Convertible bonds are a way to invest in a firm’s debt that matures into a predetermined chunk of Tesla’s equity. For Tesla it remains a cheap way to raise money against the rising value of its business, for Mr Soros it is an effective way to buy into one of the world’s most talked about firms.
After months of negative headlines over stuttering production of its cars, the news that Mr Soros has returned to Tesla, after selling off all his stock last year, comes as a welcome boost.
Elon Musk, who like Mr Soros is a billionaire, found himself in hot water earlier this month when his eccentric behaviour wiped £1.48 billion ($2 billion) from Tesla’s value.
Responding to questions over its cash flow problems and the production of its game-changing Model 3 car, the controversial CEO launched a staggering attack on “bonehead” analysts daring to question the firm’s performance during a briefing.
Mr Musk interrupted a question on the firm’s capital requirements with “Excuse me, excuse me. Next, next. Boring bonehead questions are not cool.
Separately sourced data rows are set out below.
- orthorhombic HfSc3Ir2 (Fmm2): DFT-PBEsol elastic Debye temperature 193.2 K
- tetragonal Ra4SrO5 (I4/m): DFT-PBEsol elastic Debye temperature 243.0 K
- Ga4Al2N3P3 (C222): DFT-PBEsol elastic Debye temperature 520.7 K
- orthorhombic HfTaV2C4 (Cmmm): DFT-PBEsol elastic Debye temperature 684.1 K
Crystal & Symmetry & Case & Theory & Remark & Result \\
\hline
GaAs & F$\bar{4}$3m & V_Ga at the Ga core of the 90° Shockley partial dislocation, Burgers vector 1/6⟨112⟩, line along ⟨110⟩, glide plane (111), core structure: glide set, with the double-period reconstruction, one defect per 16.0 Å of line & dielectric-dependent r²SCAN hybrid on r²SCAN geometries & the same calculation in r2SCAN missed its lab check in Si; includes the potential of a charged line, which depends on the cell & segregation energy from the bulk (charge state -2) to the dislocation core (charge state +1), Fermi level at mid-gap, sign chosen so that positive means attraction 1.90 eV \\
SiC & P6$_{3}$mc & indium on the silicon sublattice at the Si core of a basal 30° Shockley partial, 4H polytype, Burgers vector 1/3⟨1-100⟩, line along ⟨11-20⟩, glide plane (0001), core structure: glide set, with its core atoms paired along the line, one defect per 12.3 Å of line & r²SCAN & this method missed its lab check in Si & segregation energy to the dislocation for charge state -1, sign chosen so that positive means attraction 0.76 eV; segregation energy to the dislocation for charge state 0, sign chosen so that positive means attraction 1.24 eV \\
Si & Fd$\bar{3}$m & vacant Si site at the perfect dislocation of pure screw character, Burgers vector 1/2⟨110⟩, line along ⟨110⟩, core structure: glide set, reconstructed with a double period, one defect per 15.4 Å of line & r²SCAN & this method missed its lab check; the clean core has a lower form & E$_{b}$ to the dislocation (E$_{b}$ > 0 attractive), E$_{F}$ − E$_{VBM}$ = 0.21 eV 2.45 eV; E$_{b}$ to the dislocation (E$_{b}$ > 0 attractive), E$_{F}$ − E$_{VBM}$ = 0.57 eV 2.44 eV \\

Calculated properties

Crystal & Symmetry & System & Functional & Remark & Formation energy [eV/atom] & lab value \\
\hline
Zr2VAl3 & R-3m & ferromagnetic order & hybrid DFT (HSE06) & doubtful: it includes the strain energy of another functional's geometry & -0.52 & - \\
La2YIn3Te6 & C2/m & - & optB88-vdW & doubtful: it includes the strain energy of another functional's geometry & -1.12 & - \\
MgCN2 (magnesium carbodiimide) & C2/m & - & DFT-LDA & doubtful: it includes the strain energy of another functional's geometry & -0.93 & MgCN2 (R-3m): formation enthalpy = -60.3 kcal/mol, or -0.654 eV/atom (298 K) \\
CoPtF6 & P-31c & - & r2SCAN+rVV10 & doubtful: it includes the strain energy of another functional's geometry & -1.85 & - \\
Mg2ScAu2Ga2 & R-3m & - & vdW-DF-cx & doubtful: it includes the strain energy of another functional's geometry & -0.54 & - \\
Ba4HgPb2 & R-3m & - & MS2 & doubtful: it includes the strain energy of another functional's geometry & -0.59 & - \\
HgBiP & R3m & - & hybrid DFT (HSE06) & doubtful: it relaxed to a cell whose proportions differ from the given one's by over 8% & 0.14 & - \\
Al3P2As & C2/c & - & DFT (r2SCAN) & - & -0.33 & - \\
Pb2SiS4 (lead thiosilicate) & P2_1/m & - & DFT (PBEsol) & - & -0.63 & - \\
Ru2Mo2Si3Ge & P4mm & - & BEEF-vdW & - & -0.27 & - \\
CaH2S2 & P-3m1 & - & DFT-LDA & doubtful: it includes the strain energy of another functional's geometry & -1.04 & - \\
La3InTe6 & R3m & - & BLYP & doubtful: it includes the strain energy of another functional's geometry & -1.21 & - \\
Ca2Ru3O8 & C2/m & - & hybrid DFT (HSE06) & doubtful: the cell isn't fully relaxed & -1.67 & - \\
NbSn2PtTe8 & P3m1 & - & vdW-DF2 & doubtful: it includes the strain energy of another functional's geometry & -0.05 & - \\
CuHg2AlTe4 & Pmn2_1 & - & DFT (PBEsol) & - & -0.22 & - \\
Zn5In2S8 & I-4m2 & - & PET-OMat-S+D3(BJ) (machine-learned potential) & - & -0.79 & - \\
Pt5NiSnSi2 & I-4m2 & - & AM05 & doubtful: it includes the strain energy of another functional's geometry & -0.60 & - \\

Next.”
When another analyst asked him about the problems facing production of the highly-anticipated and reasonably priced Model 3 electric car, there was a long pause, followed by, “We’re going to go to YouTube. Sorry, these questions are so dry. They’re killing me.”
Following the outburst, Christian Stadler of Warwick Business School, told Express.co.uk that, “if Tesla carries on the way it is going it will not survive, I think investors are right to be worried.
“On the one hand I think Tesla would have broken down long ago if it wasn’t for Elon Musk driving this great excitement around the brand.
“But investors are getting more and more worried, the hype is starting to wear off for them and Tesla needs to find solutions quickly.”
Stuttering production is not Tesla’s only problem. The debt mountain is rising and Dennis Davitt, partner at Harvest Volatility Management told CNBC today that there are concerns over how this massive burden is cleared.
He said: ”The issue around Tesla is it does have a lot of debt.
“We’re seeing interest rates go higher. Then they need to service that debt at higher rates. That could have a much bigger impact on earnings.”
Tesla has over £7.8billion ($10 billion) in long-term debt on its balance sheet and has not posted a quarterly profit since the third quarter of 2016.
Tesla’s future very much depends on the affordable Model 3 that was set to thrust the firm into the mainstream of the motor industry.
However, Tesla’s ambitious new project has a long way to go before the company will return to the green. Mr Musk has the difficult task of reversing the staggering £16,612 ($22,584) pre-tax loss per vehicle being swallowed by the Silicon Valley firm.
The Model 3 starts at £25,700 ($35,000) but with options can easily cost more than £36,800 ($50,000) – a £11.84 ($16k) loss on each vehicle.
Express.co.uk has approached Tesla for comment.